▶ _Assignment_:
Return only the lines running from the top of the entries to the line with "Rb2VW5O18 & #65", inclusive, exactly as written.

++++ Records shown

Simulation summary

Formula & Symmetry & Case & Theory & Remark & Result & experimental value \\
\hline
Zn2SnO4 & #55 & - & RPBE & - & heat of formation -1.37 eV/atom & - \\
B20 RuSi & - & - & MACE-MPA-0 (machine-learned potential) & - & polycrystalline longitudinal elastic wave velocity vl 6.547 km s⁻¹; isotropic aggregate VS 3.767 km s⁻¹; ΘD (elastic) 527.5 K & - \\
Rb2VW5O18 & #65 & - & PBE+U & - & largest on-site spin moment 0.960 μB & - \\
MgBeSe2 & R-3m & - & GGA-PBEsol & - & mass density 4.601 g/cc; mean NN distance 2.535 angstrom; a-axis lattice constant 3.630 angstrom; lattice constant c 18.15 angstrom; avg. NN distance at the Be site (6 neighbors) 2.482 angstrom & - \\
BN & P-6m2 & - & GFN1-xTB (tight binding) & - & Voigt–Reuss–Hill shear modulus 78.64 GPa; isotropic Young's modulus in the Voigt–Reuss–Hill (VRH) scheme 195.1 GPa; C11 837.4 GPa; C12 238.8 GPa; C13 0.90 GPa & BN (cubic, F-43m): shear modulus 405 GPa (polycrystal, 298 K); BN (hexagonal, P63/mmc): Young's modulus 84 GPa (ceramic) \\
Ca3ZnO4 & #221 & - & SevenNet-0 (machine-learned potential) & - & heat of formation -2.53 eV/atom & - \\
CdMgSe2 & #156 & - & MACE-MPA-0 (machine-learned potential) & - & wavenumber of the lowest-lying optical phonon at the Brillouin zone centre (negative if imaginary) 46.82 1/cm & - \\
Na2H3CO4F & #11 & - & r²SCAN & - & effective mass of electrons 0.58 mₑ & - \\
AlMoCo6 & #123 & - & GGA-PBE & - & magnetic moment per atom 0.12 μB/atom & - \\
Hf5NbN6 & P-3m1 & - & TPSS & - & DOS within ~0.4 eV of EF 0.317 states/eV per atom & - \\
Ca2InN & #63 & - & GGA-PBE & - & a-axis lattice constant 3.510 angstrom; cell length b 20.42 angstrom; lattice constant c 5.012 angstrom; mass density 3.864 g/cc; mean NN distance 2.533 angstrom & a = 3.532, b = 20.204, c = 4.969 Å (diffraction, on the paper's own axes); Ca2InN (orthorhombic): density 3.915 g/cm³ (single crystal, 160 K, X-ray density from lattice parameters) \\
Ni3N4 & #227 & - & optB88-vdW+U & - & cell volume per atom 8.6 Å³/atom & - \\
Mo2SeTe3 & #156 & - & HSE06@PBE & - & calculated band gap 1.08 eV & - \\
RuCoSi4 & #166 & - & PET-OMat-S (machine-learned potential) & - & cell volume per atom 14.0 Å³/atom & - \\
Hf3TiN4 & #25 & ε_[001] = -0.75%, uniaxial & PET-OMat-S (machine-learned potential) & - & cell volume per atom 11.2 Å³/atom & - \\
SnO2 & - & sheet, +2% uniaxial strain in its plane, at right angles to a shortest lattice vector & rSCAN & - & ionization potential (IP) 8.76 eV & - \\
SrSnSe2Te & - & sheet & PET-OMat-S (machine-learned potential) & doubtful: it includes the strain energy of another functional's geometry & heat of formation -0.63 eV/atom & - \\
GaAlAsSb & #156 & - & GGA-PBEsol & - & calculated band gap 0.00 eV & - \\
Ga2AlSb3 & #44 & +3% [100] uniaxial strain, lateral dimensions fixed & GGA-PBE & without LO-TO splitting & highest-frequency Γ mode without LO–TO splitting 289 1/cm & - \\
PtNi3Ge2Si2 & #6 & +3.6% equibiaxial strain in (100), other strain components zero & AM05 & - & calculated band gap 0.00 eV & - \\
YInN2 & #129 & - & GGA-PBE & - & bulk modulus 154 GPa & - \\
HfSSe & #156 & (0001) in-plane biaxial strain of -3.6% & PBE+D3(BJ) & - & out-of-plane strain ε⊥ for the (0001) orientation 1.254 % & - \\
Ga2AlP2N & #156 & (11-20) in-plane biaxial strain of -0.5% & GGA-PBEsol & - & strain energy 0.546 meV per atom; average in-plane normal stress (+ tensile, − compressive) -0.967 GPa & - \\
Pb3STe2 & P-3m1 & - & PET-OMAD-S (machine-learned potential) & - & heat of formation -0.42 eV/atom & - \\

++++++++

▶ _Solution for this problem_:
Simulation summary

Formula & Symmetry & Case & Theory & Remark & Result & experimental value \\
\hline
Zn2SnO4 & #55 & - & RPBE & - & heat of formation -1.37 eV/atom & - \\
B20 RuSi & - & - & MACE-MPA-0 (machine-learned potential) & - & polycrystalline longitudinal elastic wave velocity vl 6.547 km s⁻¹; isotropic aggregate VS 3.767 km s⁻¹; ΘD (elastic) 527.5 K & - \\
Rb2VW5O18 & #65 & - & PBE+U & - & largest on-site spin moment 0.960 μB & - \\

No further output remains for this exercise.